Computation Boot Camp

Patrick Cahan

Objectives

  1. Nudge you towards proficiency and comfort with big data analysis
  2. Develop culture of 'soups-to-nuts' reproducibility in our analytics

Course website: http://cahanlab.org/intra/training/bootcampJune2016/

Course schedule

  1. Monday: Intro to R and making simple, pretty presentations
  2. Tuesday: Data wrangling
  3. Wednesday: Unsupervised analysis
  4. Thursday: Supervised analsyis
  5. Friday: wrap up

Daily schedule

  • Morning: Background to topic, tutorials
  • Break: lunch, do what you need to do
  • Afternoon: Work on assignment (individually) that you will present the following morning

Inspiration and resources for this course

What is R?

  1. R is a language and environment for statistical computing and graphics
  2. There are hundreds of user-contributed packages
  3. Interpreted, not compiled

Cran: https://cran.r-project.org/

Launch R from your Terminal

Meet your new friend, Terminal

Basic interactions with the shell

List the contexts of your current working directory

ls -laht

Make a new directory, or folder, and 'go there':

mkdir ~/bootcamp2016/
cd ~/bootcamp2016
mkdir day1
cd day1

Now launch R

R

How I interact with R

  1. Evernote for writing code, then cut and paste into terminal.
  2. Text editor (Sublime 2) for writing functions

How this all works

In slides, a command (we'll also call them code or a code chunk) will look like this

print("I'm code")
## [1] "I'm code"

And then directly after it, will be the output of the code.
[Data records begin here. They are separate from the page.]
Relaxed surfaces of Ba4FeNbO8 (P21/c)

Miller indices refer to the conventional cell with roughly a = 7.6 Å, b = 6.1 Å, c = 21.1 Å, beta = 98.0°. A slab's termination, or an adsorbate's site, needn't be the most stable one. Unless it was free, the lattice is the bulk crystal's, which may come from another functional.

A (102) slab (32 Ba, 8 Fe, 8 Nb and 64 O atoms, net moment 20 μB), relaxed in r2SCAN+U:
112
Lattice="6.0048 0 0 0 27.5668 0 0 0 27.2337" pbc="T T F"
O 1.313 13.444 7.481
O 1.692 27.228 7.481
Nb 1.477 0.97 8.719
O 5.945 2 8.748
Ba 4.464 4.163 8.736
Nb 1.528 14.754 8.719
O 3.065 15.783 8.749
Ba 4.546 17.947 8.736
Ba 1.564 11.286 9.049
Ba 1.44 25.069 9.049
O 2.94 2.03 9.165
Ba 4.255 8.542 9.192
O 0.065 15.814 9.165
Ba 4.754 22.325 9.192
O 2.333 5.249 9.428
O 0.671 19.033 9.428
O 4.115 11.146 9.576
O 4.895 24.93 9.576
O 5.455 6.38 9.684
O 1.764 8.428 9.663
O 3.554 20.163 9.683
O 1.24 22.212 9.664
Fe 1.278 6.627 10.005
Fe 1.726 20.411 10.005
O 1.781 13.72 10.256
O 1.224 27.504 10.256
Ba 4.573 0.555 10.674
Ba 4.436 14.338 10.674
Ba 1.598 3.513 11.298
Fe 4.706 10.956 11.341
Ba 1.407 17.297 11.297
Fe 4.304 24.739 11.341
O 4.587 3.568 11.381
O 0.58 11.111 11.355
O 4.422 17.352 11.381
O 2.424 24.895 11.355
O 4.346 9.108 11.789
O 4.663 22.891 11.789
O 1.397 6.291 11.985
O 1.607 20.075 11.985
Ba 4.538 6.281 12.175
Ba 4.471 20.064 12.175
Ba 1.592 8.997 12.343
Ba 1.412 22.781 12.343
O 4.088 12.259 12.555
O 4.922 26.043 12.555
Ba 1.516 13.004 12.776
Ba 1.489 26.788 12.776
O 3.14 1.63 12.875
O 5.913 1.645 12.944
O 3.096 15.429 12.944
O 5.87 15.414 12.875
Nb 4.538 2.931 13.187
Nb 4.471 16.715 13.187
O 2.954 4.421 13.541
O 0.05 18.204 13.541
O 5.957 4.42 13.692
O 3.052 18.203 13.692
Nb 1.535 5.909 14.045
Nb 1.469 19.693 14.045
O 2.91 7.196 14.288
O 0.095 20.979 14.288
O 0.137 7.211 14.358
O 2.868 20.994 14.358
Ba 4.49 9.619 14.456
Ba 4.519 23.402 14.457
O 1.918 10.366 14.676
O 1.087 24.149 14.677
Ba 4.413 13.626 14.89
Ba 4.596 27.409 14.89
Ba 1.536 2.56 15.059
Ba 1.469 16.344 15.058
O 4.401 2.549 15.247
O 4.609 16.332 15.247
O 1.66 13.517 15.443
O 1.346 27.3 15.443
O 1.584 5.273 15.852
Ba 4.6 5.326 15.936
O 5.426 11.513 15.877
Fe 1.3 11.668 15.891
O 1.42 19.057 15.852
Ba 4.41 19.109 15.935
O 3.584 25.296 15.877
Fe 1.705 25.451 15.891
Ba 1.571 8.285 16.558
Ba 1.434 22.068 16.559
O 4.227 8.902 16.976
O 4.783 22.686 16.977
Fe 4.282 2.212 17.228
Fe 4.728 15.996 17.228
O 0.551 16.244 17.55
O 4.768 0.411 17.569
O 2.455 2.462 17.55
O 4.242 14.195 17.569
O 1.891 11.479 17.656
O 1.113 25.262 17.656
O 5.339 3.59 17.804
O 3.672 17.374 17.804
Ba 1.254 0.299 18.041
Ba 1.751 14.082 18.041
O 5.942 6.808 18.069
O 3.068 20.592 18.068
Ba 4.442 11.338 18.183
Ba 4.568 25.121 18.184
Ba 1.463 4.677 18.498
O 2.943 6.841 18.485
Nb 4.48 7.869 18.513
Ba 1.542 18.46 18.498
O 0.062 20.624 18.486
Nb 4.53 21.653 18.514
O 4.694 9.18 19.751
O 4.315 22.963 19.751

A (102) slab (32 Ba, 8 Fe, 8 Nb and 64 O atoms, net moment 20 μB), relaxed in r2SCAN+U:
112
Lattice="6.0048 0 0 0 27.5668 0 0 0 26.3761" pbc="T T F"
O 4.371 3.781 8.138
O 4.636 17.564 8.137
Ba 1.567 3.661 8.24
O 0.519 11.108 8.188
Ba 1.436 17.444 8.239
O 2.483 24.891 8.188
Fe 4.743 10.865 8.328
Fe 4.264 24.649 8.328
O 4.276 9.106 8.639
O 4.73 22.889 8.639
O 1.543 6.192 8.784
O 1.46 19.974 8.783
Ba 4.538 6.353 8.947
Ba 4.468 20.137 8.946
Ba 1.633 9.011 9.181
O 3.828 12.119 9.245
Ba 1.524 13.231 9.221
Ba 1.369 22.795 9.18
O 5.179 25.902 9.245
Ba 1.478 27.015 9.22
O 5.975 1.789 9.518
O 3.032 15.572 9.518
O 3.101 1.698 9.699
O 5.906 15.481 9.698
Nb 4.527 2.976 9.831
Nb 4.48 16.759 9.831
O 5.958 4.465 10.332
O 3.049 18.248 10.332
O 2.974 4.41 10.419
O 0.029 18.193 10.418
Nb 1.541 5.947 10.786
Nb 1.461 19.73 10.786
O 0.143 7.255 10.994
O 2.859 21.038 10.994
O 2.982 7.141 11.074
O 0.02 20.924 11.073
Ba 4.519 9.4 11.357
Ba 4.398 13.641 11.43
Ba 4.488 23.183 11.357
Ba 4.609 27.424 11.431
O 1.911 10.062 11.555
O 1.092 23.846 11.555
Ba 1.489 2.511 11.713
Ba 1.513 16.294 11.712
O 1.804 13.303 11.886
O 1.198 27.086 11.886
O 4.63 2.545 12.003
O 4.378 16.329 12.003
O 5.438 11.555 12.327
O 3.569 25.338 12.327
Fe 1.298 11.569 12.476
Fe 1.705 25.352 12.476
O 1.397 5.258 12.596
O 1.604 19.041 12.596
Ba 4.592 5.447 12.712
Ba 4.415 19.231 12.711
Ba 1.59 8.337 13.665
Ba 1.413 22.12 13.665
O 4.401 8.526 13.779
O 4.607 22.308 13.779
Fe 4.3 2.215 13.899
Fe 4.708 15.998 13.899
O 2.435 2.228 14.048
O 0.567 16.011 14.048
O 1.628 11.239 14.372
O 1.374 25.022 14.372
O 4.806 0.481 14.489
O 4.201 14.264 14.49
Ba 4.492 11.272 14.663
Ba 4.515 25.055 14.663
O 4.913 3.722 14.82
O 4.095 17.505 14.819
Ba 1.396 0.143 14.948
Ba 1.607 13.926 14.948
Ba 1.517 4.383 15.019
Ba 1.486 18.166 15.019
O 5.985 6.642 15.301
O 3.022 20.426 15.3
O 3.146 6.529 15.38
O 5.862 20.312 15.38
Nb 4.545 7.836 15.589
Nb 4.464 21.619 15.589
O 2.956 9.318 16.043
O 5.977 9.372 15.956
O 0.046 23.1 16.044
O 3.03 23.156 15.956
Nb 1.526 10.806 16.545
Nb 1.477 24.589 16.544
O 0.1 12.084 16.676
O 2.903 25.868 16.676
O 2.974 11.993 16.857
O 0.029 25.776 16.857
O 0.824 1.663 17.131
O 2.178 15.446 17.131
Ba 4.525 0.55 17.156
Ba 4.636 4.771 17.196
Ba 4.482 14.334 17.155
Ba 4.371 18.554 17.196
Ba 1.537 7.428 17.429
Ba 1.466 21.212 17.429
O 4.545 7.591 17.591
O 4.461 21.373 17.591
O 1.274 4.676 17.735
O 1.728 18.46 17.735
Fe 1.74 2.916 18.047
Fe 1.263 16.7 18.047
Ba 4.57 10.121 18.137
Ba 4.438 23.904 18.137
O 3.521 2.674 18.185
O 1.369 10.001 18.238
O 5.486 16.458 18.185
O 1.634 23.784 18.238

A (100) slab (32 Ba, 8 Fe, 8 Nb and 64 O atoms, net moment 20 μB), relaxed in r2SCAN+U:
112
Lattice="6.0048 0 0 0 21.0408 0 0 0 31.2546" pbc="T T F"
Ba 4.402 7.781 7.975
Ba 4.605 18.305 7.975
O 2.059 8.034 8.574
O 0.942 18.561 8.577
Ba 1.548 5.614 9.635
O 4.514 5.901 9.607
Ba 1.454 16.139 9.635
O 4.495 16.425 9.606
O 5.384 9.113 9.687
O 3.624 19.634 9.688
O 3.116 3.37 9.916
O 5.912 3.381 9.854
O 3.096 13.906 9.853
O 5.892 13.894 9.914
Fe 1.264 8.98 10.014
Fe 1.739 19.504 10.016
Ba 4.712 0.838 10.36
Ba 4.297 11.36 10.357
O 1.129 0.059 10.741
Nb 4.536 4.272 10.708
O 1.878 10.575 10.736
Nb 4.472 14.796 10.707
O 1.424 7.677 11.472
O 1.579 18.2 11.473
Ba 4.537 7.623 11.799
Ba 4.471 18.144 11.8
Ba 1.523 2.83 11.937
O 2.951 5.292 11.921
Ba 1.481 13.353 11.936
O 0.053 15.815 11.92
O 6.002 5.268 11.955
O 3.006 15.791 11.955
O 4.549 2.838 12.266
O 4.46 13.359 12.263
O 4.244 10.312 12.96
O 4.764 20.831 12.963
Nb 1.524 6.205 13.107
Nb 1.48 16.726 13.108
Ba 1.637 9.694 13.338
Ba 1.367 20.214 13.341
Fe 4.287 1.498 13.643
Fe 4.721 12.019 13.64
O 0.571 11.93 13.849
O 2.433 1.409 13.853
O 0.136 7.234 13.987
O 2.923 7.172 13.97
O 0.08 17.692 13.971
O 2.867 17.755 13.989
O 1.476 4.736 14.305
O 1.528 15.257 14.303
Ba 4.591 4.827 14.517
Ba 4.416 15.348 14.518
O 5.031 2.191 15.194
O 3.977 12.712 15.191
Ba 4.537 8.99 15.37
Ba 4.471 19.51 15.372
Ba 1.535 2.59 15.885
Ba 1.468 13.111 15.882
O 2.028 9.389 16.06
O 0.975 19.91 16.063
Ba 1.589 6.755 16.74
Ba 1.414 17.275 16.742
O 4.477 6.844 16.95
O 4.529 17.364 16.952
O 3.139 4.346 17.267
O 5.925 4.409 17.284
O 3.083 14.928 17.283
O 5.868 14.866 17.265
O 5.435 10.171 17.401
O 3.573 20.692 17.404
Fe 1.284 10.082 17.611
Fe 1.719 20.602 17.614
Ba 4.64 1.886 17.917
Ba 4.368 12.406 17.913
Nb 4.526 5.375 18.147
Nb 4.481 15.894 18.148
O 1.242 1.269 18.294
O 1.761 11.79 18.291
O 1.546 8.742 18.988
O 1.456 19.261 18.99
O 2.999 6.312 19.3
O 5.953 6.288 19.333
Ba 4.525 8.751 19.317
O 0.003 16.83 19.3
O 3.053 16.806 19.334
Ba 4.482 19.268 19.319
Ba 1.535 3.957 19.455
Ba 1.468 14.476 19.454
O 4.426 3.903 19.783
O 4.58 14.421 19.781
O 4.879 1.004 20.518
Nb 1.534 7.308 20.547
O 4.13 11.522 20.512
Nb 1.468 17.825 20.548
Ba 1.294 0.22 20.897
Ba 1.709 10.742 20.895
Fe 4.266 2.6 21.24
Fe 4.741 13.117 21.238
O 0.114 8.21 21.338
O 2.888 18.727 21.339
O 2.909 8.199 21.4
O 0.092 18.716 21.401
O 2.381 2.467 21.568
O 1.511 5.679 21.648
Ba 4.551 5.966 21.619
O 0.62 12.987 21.566
O 1.492 16.196 21.648
Ba 4.455 16.482 21.62
O 5.062 3.545 22.679
O 3.942 14.06 22.676
Ba 1.399 3.799 23.28
Ba 1.602 14.316 23.28

A (101) slab (32 Ba, 8 Fe, 8 Nb and 64 O atoms, net moment 20 μB), relaxed in r2SCAN+U:
112
Lattice="6.0048 0 0 0 23.3307 0 0 0 31.1568" pbc="T T F"
Ba 1.597 4.692 8.33
O 4.422 4.99 8.295
O 5.975 2.673 9.161
O 3.135 2.605 9.281
Ba 4.626 19.511 9.304
O 1.562 7.098 9.527
Nb 4.554 3.741 9.71
Ba 4.565 7.201 9.716
O 0.95 19.944 9.813
O 4.28 9.931 10.056
O 0.535 11.964 10.066
Fe 4.758 11.705 10.165
Ba 4.717 0.369 10.429
O 3.636 21.305 10.519
O 0.009 5.051 10.639
Ba 1.633 9.65 10.552
O 2.998 4.99 10.699
Fe 1.754 21.303 10.866
O 1.127 23.026 11.065
Ba 1.532 2.742 11.36
Nb 1.563 6.319 11.388
O 3.864 12.697 11.38
O 4.563 18.152 11.438
Ba 1.53 13.703 11.635
Ba 1.47 18.02 11.577
O 4.634 2.767 11.68
O 0.175 7.585 11.946
O 2.987 7.455 11.996
O 3.09 15.895 12.467
O 5.924 15.831 12.577
Ba 4.518 9.547 12.746
O 1.588 20.495 12.664
Nb 4.491 17.022 13.034
Ba 4.502 20.576 12.974
O 1.428 5.296 13.055
Ba 4.624 5.329 13.092
O 1.919 10.149 13.132
O 4.763 0.106 13.278
Fe 4.313 1.952 13.391
O 2.456 1.961 13.614
O 0.076 18.347 13.809
O 3.064 18.357 13.816
Ba 1.368 23.043 13.815
Ba 4.402 13.628 13.861
O 5.432 11.391 14.24
O 1.806 13.177 14.256
Fe 1.286 11.352 14.395
Ba 1.569 7.836 14.613
O 5.037 3.093 14.673
Ba 1.521 16.155 14.72
Nb 1.503 19.664 14.655
O 4.419 8.149 14.948
O 4.436 16.157 14.98
Ba 1.538 3.719 15.159
O 0.097 20.802 15.178
O 2.898 20.877 15.153
O 3.106 5.853 16.002
O 5.907 5.928 15.977
Ba 4.465 23.011 15.996
O 1.568 10.573 16.175
O 1.585 18.581 16.207
Ba 4.483 10.575 16.435
O 0.967 0.306 16.483
Nb 4.5 7.066 16.5
Ba 4.434 18.893 16.542
Fe 4.718 15.378 16.76
O 4.198 13.553 16.899
O 0.572 15.339 16.915
Ba 4.636 3.687 17.34
O 2.94 8.373 17.34
O 5.928 8.383 17.347
Ba 1.602 13.102 17.294
O 3.548 1.438 17.542
Fe 1.691 1.448 17.765
O 1.24 3.294 17.877
O 4.085 16.58 18.023
Nb 1.513 9.708 18.121
Ba 1.38 21.401 18.063
O 4.576 21.434 18.101
Ba 1.502 6.154 18.181
Ba 1.486 17.183 18.408
O 4.415 6.235 18.492
O 0.079 10.899 18.578
O 2.914 10.835 18.688
O 5.829 19.145 19.209
O 3.017 19.275 19.159
O 1.37 0.632 19.475
Ba 4.473 13.027 19.52
Ba 4.533 8.71 19.578
O 1.441 8.578 19.717
Ba 4.472 0.657 19.795
O 2.139 14.033 19.775
Nb 4.441 20.41 19.767
O 4.877 3.704 20.091
Fe 4.25 5.427 20.289
O 3.006 21.74 20.457
O 5.995 21.679 20.516
O 2.368 5.426 20.637
Ba 4.371 17.079 20.603
Ba 1.287 3.03 20.726
Fe 1.246 15.025 20.99
O 5.469 14.766 21.089
O 1.724 16.798 21.099
O 5.053 6.786 21.342
Ba 1.439 19.529 21.439
Nb 1.45 22.988 21.445
O 4.442 19.631 21.628
O 2.869 0.794 21.874
Ba 1.378 7.22 21.851
O 0.029 0.726 21.994
Ba 4.407 22.037 22.825
O 1.582 21.739 22.861

A (10-2) slab (32 Ba, 8 Fe, 8 Nb and 64 O atoms, net moment 20 μB), relaxed in r2SCAN+U:
112
Lattice="6.0048 0 0 0 24.1147 0 0 0 28.0022" pbc="T T F"
O 5.975 3.963 8.043
O 3.032 16.02 8.043
O 3.052 3.862 8.064
Ba 1.533 10.464 8.069
O 5.956 15.919 8.064
Ba 1.469 22.522 8.069
O 3.858 10.977 8.457
O 5.149 23.035 8.457
Nb 4.521 4.004 9.143
Nb 4.486 16.061 9.143
Ba 1.551 5.769 9.161
Ba 1.451 17.827 9.162
Ba 1.487 2.23 9.329
Ba 1.515 14.288 9.329
O 4.443 5.961 9.415
Ba 4.411 8.59 9.443
O 4.565 18.018 9.415
Ba 4.596 20.647 9.442
Fe 4.379 0.094 9.729
O 4.634 2 9.682
O 1.739 8.505 9.684
O 0.519 11.889 9.659
Fe 4.628 12.151 9.73
O 4.373 14.057 9.682
O 1.263 20.562 9.684
O 2.483 23.947 9.659
O 2.961 4.024 10.841
O 0.041 16.081 10.841
O 0.087 4.117 10.858
O 2.916 16.174 10.858
O 4.064 11.682 11.443
O 4.943 23.739 11.443
Fe 1.264 8.147 11.535
Fe 1.738 20.204 11.535
O 5.405 8.328 11.608
O 3.602 20.385 11.608
O 1.627 6.312 11.885
O 1.375 18.369 11.885
Ba 4.534 5.905 12.122
Ba 4.473 17.963 12.122
Ba 1.44 11.646 12.161
Ba 1.562 23.703 12.16
Nb 1.55 4.075 12.285
Nb 1.452 16.133 12.285
O 1.469 2.184 12.376
O 1.534 14.242 12.376
Ba 4.603 2.13 12.554
Ba 4.404 14.188 12.554
O 1.881 9.164 12.977
O 1.121 21.221 12.978
Ba 4.382 9.829 13.404
Ba 4.625 21.886 13.404
O 2.939 4.324 13.607
O 0.181 4.431 13.645
O 0.063 16.382 13.608
O 2.821 16.489 13.645
O 3.183 0.018 14.357
O 5.941 0.126 14.394
O 5.824 12.076 14.357
O 3.066 12.183 14.394
Ba 1.624 6.679 14.597
Ba 1.379 18.736 14.598
O 4.125 7.344 15.024
O 4.882 19.401 15.023
Ba 1.601 2.318 15.451
Ba 1.402 14.376 15.451
O 4.47 2.265 15.625
O 4.537 14.322 15.626
Nb 4.552 0.374 15.717
Nb 4.455 12.431 15.717
Ba 4.565 4.861 15.842
Ba 4.443 16.919 15.842
Ba 1.472 10.602 15.88
Ba 1.531 22.659 15.88
O 4.378 10.196 16.116
O 4.629 22.253 16.116
O 0.601 8.18 16.393
O 2.401 20.237 16.393
Fe 4.742 8.36 16.465
Fe 4.265 20.417 16.466
O 1.94 4.826 16.559
O 1.063 16.883 16.559
O 3.087 0.333 17.144
O 5.92 12.39 17.144
O 5.964 0.426 17.16
O 3.043 12.484 17.161
O 1.633 2.45 18.319
Fe 1.377 4.355 18.272
O 5.486 4.617 18.344
O 4.266 8.001 18.317
O 1.37 14.507 18.32
Fe 1.626 16.413 18.273
O 3.521 16.675 18.345
O 4.742 20.059 18.317
Ba 1.594 7.916 18.558
O 1.563 10.545 18.587
Ba 1.408 19.973 18.559
O 1.44 22.602 18.587
Ba 4.488 2.22 18.674
Ba 4.519 14.277 18.675
Ba 4.455 10.736 18.842
Ba 4.553 22.794 18.842
Nb 1.519 0.444 18.858
Nb 1.484 12.502 18.858
O 2.148 5.529 19.545
O 0.854 17.587 19.545
O 0.048 0.587 19.937
Ba 4.472 6.043 19.933
O 2.954 12.644 19.938
Ba 4.535 18.1 19.934
O 2.973 0.485 19.958
O 0.029 12.542 19.959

So print("I'm code") is the code chunk and [1] "I'm code" is the output.

R is a calculator

2 + (2 * 3)^2
## [1] 38
(1 + 3) / 2 + 45
## [1] 47

Sequences and functions

1:10
##  [1]  1  2  3  4  5  6  7  8  9 10

1:10 is equivalent to the seq function

seq(from=1,to=10,by=1)
##  [1]  1  2  3  4  5  6  7  8  9 10

Help

To learn more about a function, use help

?seq

Variables

Most of the time you want to capture the results of a computation. Variables

  1. Create variables from within the R environment and from files on your computer
  2. Use "=" or "<-" to assign values to a variable name
  3. Case-sensitive
x <- rnorm(1e4, mean=0, sd=2) # result does not get sent to output

R's listing function, ls:

ls()
## [1] "x"

Variables and a bit of plotting

Things can be done with variables

mean(x);
## [1] 0.03374283
hist(x);

plot of chunk unnamed-chunk-12

Variable classes

  • Classes define the structure of a variable, and the set of operations or functions that can performed on them
  • vector and matrix are classes
  • data.frame is one of the most frequently used classes of R variables
  • data.frame is like a spreadsheet. Rows are entities and columns are variables characterizing that entity.
  • data.frames are somewhat advanced objects in R

  • Here we introduce "1 dimensional" classes; these are often referred to as 'vectors'

  • Vectors can have multiple sets of observations, but each observation has to be the same class

class(x)
## [1] "numeric"
y = "mistakenly, embryomics, smoogy boogy"
print(y)
## [1] "mistakenly, embryomics, smoogy boogy"
class(y)
## [1] "character"

combine (C)

The function c() collects/combines/joins single R objects into a vector of R objects. It is mostly used for creating vectors of numbers, character strings, and other data types.

x <- c(1, 4, 6, 8)
x
## [1] 1 4 6 8
class(x)
## [1] "numeric"

Length ...

length(): Get or set the length of vectors (including lists) and factors, and of any other R object for which a method has been defined.

length(x)
## [1] 4
y
## [1] "mistakenly, embryomics, smoogy boogy"
length(y)
## [1] 1

Operating on vectors

x <- rnorm(1e4, mean=0, sd=2)
hist(x)

plot of chunk unnamed-chunk-20

x <- x + 10 
hist(x)

plot of chunk unnamed-chunk-21

Let's try this out...

Download data from http://www.cahanlab.org/intra/training/bootcampJune2016/misc/character-deaths.csv



Load the data, modify path accordingly...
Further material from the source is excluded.